The patriarch of the family, John Clement Studebaker, (1799-1877) a blacksmith in Ashland, Ohio, was the father of some 13 children, including five sons considered to be the founders of the Studebaker company. According to, those sons as: Henry (1826–1895); Clement (1831–1901); John Mohler (1833-1917); Peter Everst (1836-1897) and Jacob Franklin (1844-1887). John Clement Studebaker’s sister Elizabeth married Jeremiah Deardoff, and they became parents of Walter Deardoff, first cousin to the Studebaker brothers.

Walter Deardoff remained loyal to the Studebaker company, and devoted his career to promoting and selling Studebaker products.

Throughout his lifetime, Deardoff considered Goshen, Ind., his hometown. He moved to Goshen with his parents in the 1840s, when he was still a child. He first went to work for the Studebakers when Peter E. Studebaker operated a retail store in town. Peter Studebaker subsequently moved to South Bend, Ind., where he became a member of the Studebaker Bros. Mfg. Co., and Walter Deardoff went out on the road, promoting their products.

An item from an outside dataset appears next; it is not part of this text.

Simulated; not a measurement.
{"material": "amorphous La₅₂Hf₄₈ oxide", "family": "amorphous high-κ oxides", "design": {"base": "Hf", "second": "La", "second_percent": 52, "third": null, "third_percent": 0, "fourth": null, "fourth_percent": 0, "nitrogen": 0}, "nominal_atomic_percent": {"Hf": 17.52, "La": 18.98, "O": 63.5}, "method": "The learned potential PET-MAD-S 1.6 cooled 6 melts of about 100 atoms (starting temperature 4400 to 4500 K) at 98 to 290 K/ps, with its pressure corrected to DFT's, to 45% of their starting temperature, and then to 300 K in a few ps. r²SCAN+rVV10 then relaxed each glass's atoms and volume at 0 K. Springs kept the hot anions from pairing. So fast a quench leaves more disorder than a real glass has, and the composition may really crystallise or unmix. VASP then calculated the cells in r²SCAN+rVV10 at one k-point, without spin. A cell counts as relaxed if no force is over 0.15 eV/Å. A learned potential proposes how the ions follow a strain or a field, and directions in which it slides are pinned. That can leave one cell's modulus a fifth too high. The moduli are Voigt's averages, an upper bound. Neighbours are counted within 1.32 times the cation's usual distance to its three nearest anions, and their means are over the cations. The mean bond length averages each kind of bond's median. The formation energy is from the elements' crystals and molecules, whose runs had their own cutoff and k-meshes, with no correction. The electrons' responses are plain r²SCAN's. The spectrum is of independent electrons on a finer mesh, with the empty bands raised by HSE06's shift. Tauc's line is fitted where α is 30,000 to 200,000 per cm, and no gap is given where it ends well below the cells' lowest transitions. The index is at 633 nm, from ε∞ in a finite field, with that spectrum's dispersion.", "check_against_measurements": {"summary": "Against measurements on dense films and bulk glasses of oxides and oxynitrides, this method's mean error, and its root-mean-square error in a change, were: density 1% low and 5% (45 cases); Young's modulus 18% low and 21% (29 cases); index 1% high and 3% (34 cases); dielectric constant κ 3% low and 37% (76 cases); Tauc gap 13% low and 23% (31 cases, and 1 with no value). Over amorphous materials of all sorts, they were 1% high and 2% for 50 bond lengths, and 1% high and 13% for 53 coordination numbers. No formation energy or thermal conductivity was compared.", "properties": {"density": {"bar": "met", "least_change_taken_as_resolved": "12%"}, "Young's modulus": {"bar": "missed, with an error in a change of 21% (23% among films), against a bar of 11% and 64% for predicting no change", "least_change_taken_as_resolved": "26%"}, "refractive index": {"bar": "missed, with an error in a change of 4.1% among films, against a bar of 3.5% and 19% for predicting no change", "least_change_taken_as_resolved": "7%"}, "dielectric constant κ": {"bar": "missed, with an error in a change of 37% (45% among films), against a bar of 15% and 90% for predicting no change", "least_change_taken_as_resolved": "57%"}, "Tauc gap": {"bar": "missed, with an error in a change of 23%, against a bar of 9% and 39% for predicting no change", "least_change_taken_as_resolved": "26%"}, "mean bond length": {"bar": "missed, with an error in a change of 2.7% among films, against a bar of 2% and 22% for predicting no change", "least_change_taken_as_resolved": "4%"}, "mean coordination number": {"bar": "missed, with an error in a change of 13% (15% among films), against a bar of 10% and 69% for predicting no change", "least_change_taken_as_resolved": "17%"}}}, "known_limit": "In the comparison with measurements, five of nine films with much La or Zr had a calculated κ of 1.6 to 1.8 times the measured one, though two of LaLuO₃ had a third too little. So a rise in κ that comes from adding either may not be real.", "density_g_per_cm3": {"mean": 7.533, "standard_error": 0.079, "cells": 6}, "youngs_modulus_gpa": {"mean": 96.637, "standard_error": 5.198, "cells": 6}, "refractive_index": {"mean": 2.053, "standard_error": 0.014, "cells": 4}, "static_dielectric_constant": {"mean": 21.357, "standard_error": 1.189, "cells": 4}, "tauc_gap_ev": {"mean": 5.391, "standard_error": 0.071, "cells": 4}, "mean_coordination": {"mean": 6.443, "standard_error": 0.045, "cells": 6}, "mean_bond_length_angstrom": {"mean": 2.302, "standard_error": 0.005, "cells": 6}, "formation_energy_ev_per_atom": {"mean": -3.751, "standard_error": 0.006, "cells": 6}, "reuss_lower_bound_on_youngs_modulus_gpa": 84.53, "neighbours": {"Hf": {"O": {"number": 5.905, "median_distance_angstrom": 2.08}}, "La": {"O": {"number": 6.939, "median_distance_angstrom": 2.477}}, "O": {"Hf": {"number": 1.627, "median_distance_angstrom": 2.08}, "La": {"number": 2.076, "median_distance_angstrom": 2.477}}}, "spectrum": {"note": "Near and below the gap it includes the defect states that so fast a quench leaves.", "photon_energy_ev": [4.4, 4.9, 5.4, 5.9, 6.4, 6.9, 7.4, 7.9, 8.4], "epsilon_2": [0.0, 0.001, 0.059, 0.397, 1.434, 3.146, 4.546, 4.865, 4.866]}, "notes_on_the_results": {"remarks": ["2 of the 6 melts showed Bragg peaks at first, and ended amorphous only when cooled again, faster.", "HSE06's highest filled and lowest empty levels at Γ, which may be a defect's, lie 5.40, 4.99, 5.18, 5.02 eV apart in the cells. It puts the six levels on each side of the gap 1.11 eV further apart, on average, than r²SCAN does.", "Tauc's line is fitted to the cells' mean r²SCAN spectrum of independent electrons, raised by that much, where α is 30,000 to 200,000 cm⁻¹. α first reaches 10,000 cm⁻¹ at 5.50 eV and 100,000 cm⁻¹ at 6.20 eV.", "The cells' own indices are 2.065, 2.012, 2.079, 2.057, and those cells' mean density is 7.550 g/cm³."]}, "run_times": ["melt and quench on the learned potential PET-MAD-S 1.6 (with VASP's single points, to correct its pressure), 6 runs (96 to 104 atoms): 7,122 to 15,261 s each on 4 vCPUs (AMD EPYC, Intel Xeon).", "r²SCAN+rVV10 relaxation in VASP, 6 runs (96 to 104 atoms): 657 to 3,666 s each on 16 vCPUs (AMD EPYC, Intel Xeon).", "r²SCAN response to a field in VASP, 4 runs (96 to 104 atoms): 2,564 to 5,203 s each on 16 vCPUs (AMD EPYC, Intel Xeon).", "r²SCAN+rVV10 force constants in VASP, 4 runs (96 to 104 atoms): 1,064 to 1,668 s each on 16 vCPUs (AMD EPYC, Intel Xeon).", "r²SCAN+rVV10 elastic constants in VASP, 6 runs (96 to 104 atoms): 2,141 to 5,741 s each on 16 vCPUs (AMD EPYC, Intel Xeon).", "HSE06 levels in VASP, 4 runs (96 to 104 atoms): 401 to 686 s each on 16 vCPUs (AMD EPYC).", "r²SCAN optical spectrum in VASP, 4 runs (96 to 104 atoms): 920 to 1,694 s each on 16 vCPUs (AMD EPYC, Intel Xeon).", "r²SCAN response to a field in VASP (again, by damped steps, as the Born charges had missed their sum rule) (104 atoms): 2,296 s on 16 vCPUs (Intel Xeon)."]}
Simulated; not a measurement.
{"formula": "Pt2AgZn", "space_group": "P4/mmm", "property": "relaxed structure and formation energy", "method": {"name": "r²SCAN", "program": "our DFT code", "known_error": "On alloys and other crystals with few anions or none in our tests, it missed measured formation enthalpies by 0.05 eV per atom and volumes by 1.5% on average. Its competing phases and elements may have used any of our builds. Put on one zero, their energies agreed within 0.13 meV per atom in nine of ten, but about one magnetic run in fifty ended in another state."}, "notes": ["A learned potential took the relaxation's first steps, and DFT finished it. No distortion of lower symmetry was looked for, except any that an order of spins or orbitals brings, so the crystal may be unstable against one.", "The values with spin–orbit coupling rest on a further run, with no atom moved. All the others leave it out. In our tests on six compounds, our DFT code and VASP differed by 0.01 eV per atom on average in the coupling's effect on the formation energy.", "The hull is built from a list of measured and predicted phases of these elements, in the same method. Most of those were relaxed by a learned potential and then loosely by DFT, which in a few left the potential's cell as it was.", "In our tests the cohesive energies of 22 transition metals missed by 0.4 eV per atom on average, and a compound carries its elements' errors in proportion.", "The states at the Fermi level are averaged over about 0.1 eV.", "The formation energy is relative to fcc Pt, fcc Ag and hcp Zn.", "Our list of phases has no other structure of this formula, so none was compared."], "structure": {"cell": {"a": 2.837, "c": 7.532}, "sites": [["Pt", "2g", 0, 0, 0.2741], ["Ag", "1c", 0.5, 0.5, 0], ["Zn", "1d", 0.5, 0.5, 0.5]], "relaxed_in": "r²SCAN", "before_relaxation": {"source": "a calculated one from the Alexandria database", "space_group": "P4/mmm", "cell": {"a": 2.855, "c": 7.656}, "sites": [["Pt", "2g", 0, 0, 0.2726], ["Ag", "1c", 0.5, 0.5, 0], ["Zn", "1d", 0.5, 0.5, 0.5]]}}, "values": {"formation_energy_eV_per_atom": -0.339, "energy_above_hull_meV_per_atom": 18, "cohesive_energy_eV_per_atom": 4.26, "band_gap_eV": 0.0, "states_at_fermi_level_per_eV_per_atom": 0.3, "unenhanced_sommerfeld_coefficient_mJ_per_K2_per_mol_of_atoms": 0.72, "density_g_per_cm3": 15.43, "volume_Å3_per_atom": 15.16, "magnetic_order": "none", "formation_energy_with_spin_orbit_eV_per_atom": -0.308, "band_gap_with_spin_orbit_eV": 0.0, "states_at_fermi_level_with_spin_orbit_per_eV_per_atom": 0.31, "dimensions_of_bonding": 3, "is_polar": false, "nearest_neighbours_Å": {"Pt–Zn": 2.63, "Ag–Ag": 2.84}, "neighbours": {"Pt": "4 Zn at 2.63 Å, 4 Pt at 2.84 Å and 4 Ag at 2.88 Å [cuboctahedron]", "Ag": "4 Ag at 2.84 Å and 8 Pt at 2.88 Å [cuboctahedron]", "Zn": "8 Pt at 2.63 Å and 4 Zn at 2.84 Å [cuboctahedron]"}, "shortest_distances_of_other_pairs_Å": {"Ag–Zn": 3.77}, "lowest_mixture_of_other_formulas": [{"formula": "PtAg", "space_group": "R-3m", "share_of_atoms": 0.5, "formation_energy_eV_per_atom": -0.082, "structure_is_from": "the Materials Project"}, {"formula": "PtZn", "space_group": "P4/mmm", "share_of_atoms": 0.5, "formation_energy_eV_per_atom": -0.632, "structure_is_from": "the Materials Project"}], "energy_above_that_mixture_meV_per_atom": 18}, "notes_on_the_results": {"notes": ["No lower state came from starting with parallel spins."]}, "run_times": {"relaxation_and_ground_state": ["The learned potential PET-MAD, first guess at the structure, which DFT may not use (4 atoms): 18 s on 4 vCPUs (AMD EPYC).", "Our DFT code, r²SCAN single point, 4 runs (4 atoms): from 3 s (486 k-points, light settings) to 8 s (486 k-points, spin-polarised, light settings) on 4 vCPUs (AMD EPYC), summing to 20 s.", "Our DFT code, r²SCAN relaxation (4 atoms, 588 k-points, 6 steps): 18 s on 4 vCPUs (AMD EPYC).", "Our DFT code, r²SCAN relaxation (4 atoms, 3,468 k-points, 6 steps): 14 s on 16 vCPUs (Intel Xeon).", "Our DFT code, r²SCAN single point with band energies (4 atoms, 726 k-points, bands at 288 k-points): 6 s on 4 vCPUs (AMD EPYC).", "Our DFT code, r²SCAN single point with density of states (4 atoms, 2,250 k-points): 9 s on 4 vCPUs (AMD EPYC).", "Our DFT code, r²SCAN+SOC single point with density of states (4 atoms, 2,250 k-points): 15 s on 16 vCPUs (Intel Xeon).", "Together these used 12 vCPU-minutes."]}}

Walter Deardorff, it was noted in his obituary, conducted a motion wagon which was drawn about the country by a four horse team and which was a success for many years.

Walter Deardoff

Deardoff married Mary A. Nelson on Nov. 8, 1858. Following the Civil War, the young family settled in to a rental home at Eighth and Washington Streets in Goshen, which was destroyed by fire during August 1866. The loss was total for Walter, Mary and their young son, Samuel, who were lucky to escape the blaze with the clothes on their backs.

Four years later the Deardoffs were living in Evansville, Ind., and by 1875 they had moved west to Parsons, Kan. Five years later, Walter Deardoff was working for the Studebaker Wagon Co., his family settled in Walton, Kan.

A year later – in 1881 – the sales office at Sixth and Broadway in Hannibal was open, in the name of Walter Deardoff’s wife and son.

It was during a trip west to Kansas from Hannibal that Walter Deardoff was involved in the derailment near Moberly.

Hannibal affiliation

short for Deardoffs

The Deardoff retail store was short lived in Hannibal. Presumably the store was an outlet for Studebaker products, competing with well-crafted local carriages and wagons otherwise offered for sale in Hannibal.

After leaving Hannibal, the Deardoffs moved back to Goshen, where Walter operated a retail outlet for Studebaker, and Mary, partnered with Dorcas M. Hampton (who also had ties to Hannibal) operated a retail business called Deardoff & Company.

Mary died in 1890, and Walter died in 1902. Both are buried in Goshen, Ind.